→ QUESTIONS TO ANSWER:
1) Explain in one or two sentences why, according to the text passage about the planning appeal, the Planning Inspectorate required the Claimant to submit a list of suggested conditions.
2) State the date on which Mr Bovaird replied by email, as given in the text passage about the planning appeal.

→ TEXT PASSAGE:
^^^^^^^^^^^^^^^^

6.11 Furthermore, the extension is confined to the rear views of the property and therefore has no impact upon the streetscene in accordance with Hackney’s SPD. The roof addition is therefore also complies (sic) with the SPD guidance in the respect (sic).
6.12 The scheme has been sensitively designed with respect neighbouring amenity (sic) and seeks to provide a positive relationship with its surroundings through its layout and the modest rear extensions.”
The appeal statement then addressed the impact on amenity of what it described as “the scheme”, which included the second floor extension:-
“6.18 Avoiding any undesirable impact upon neighbouring amenity has been a priority for appellant from the outset. The scheme has been designed to work within a modest envelope, ensuring there is no additional impact on neighbours. The appeal scheme is therefore considered to be appropriate in respect to impact on surrounding amenity.”
The Inspector dealt with the appeal by means of written representations. She also made a site visit to the property.
On 13 October 2017, the Planning Inspectorate wrote to the Claimant to note that no local planning authority statement had been received for the appeal. In the absence of such a statement, the Planning Inspectorate required the Claimant to submit a list of suggested conditions as soon as possible, albeit that these would be provided “entirely without prejudice to the outcome/decision”. The letter said that in the absence of a statement, it would be assumed that the Claimant was relying on the officer’s delegated report and enclosures submitted with the questionnaire.
16 October 2017, Mr Bovaird replied by email to say that the Officer’s report was the Claimant’s statement of case:- “the matter is dealt with quite simply there and no new evidence has been brought to light in our subsequent conversations with the applicant to make us question our findings”. No specific conditions were requested outside the standard ones of (1) development in accordance with submitted plans; and (2) materials to match.
On 16 November 2017, the Planning Inspectorate sent an email to the Claimant, as follows:-
“The Inspector visited the site and notes that the Council’s reason for refusal appears to relate to the second floor extension above an existing outrigger which, from the planning history identified, was granted permission in 2016 and which the Council has since raised concerns relating to its construction.
It is not apparent within the evidence before the Inspector that this extension is part of the development which the Appellant has appealed against (planning ref. 2016/4574). Please can you provide clarification of your reason for refusal, relating this to the development applied for under Planning Ref. 2016/4574”.

^^^^^^^^^^^^^^^^

→ COLLECTED MATERIAL:
compound & symmetry & case & functional & calculated smallest direct gap [eV] \\
\hline
Sr2LaNbO6 & Pmm2 & -3% biaxial strain in the (001) plane & DFT-PBEsol & 2.833 \\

^^^^^^^^^^^^^^^^

→ ANSWERS BY TASK:
1) No local planning authority statement had been received for the appeal. In the absence of such a statement, the Planning Inspectorate required the list as soon as possible.

2) 16 October 2017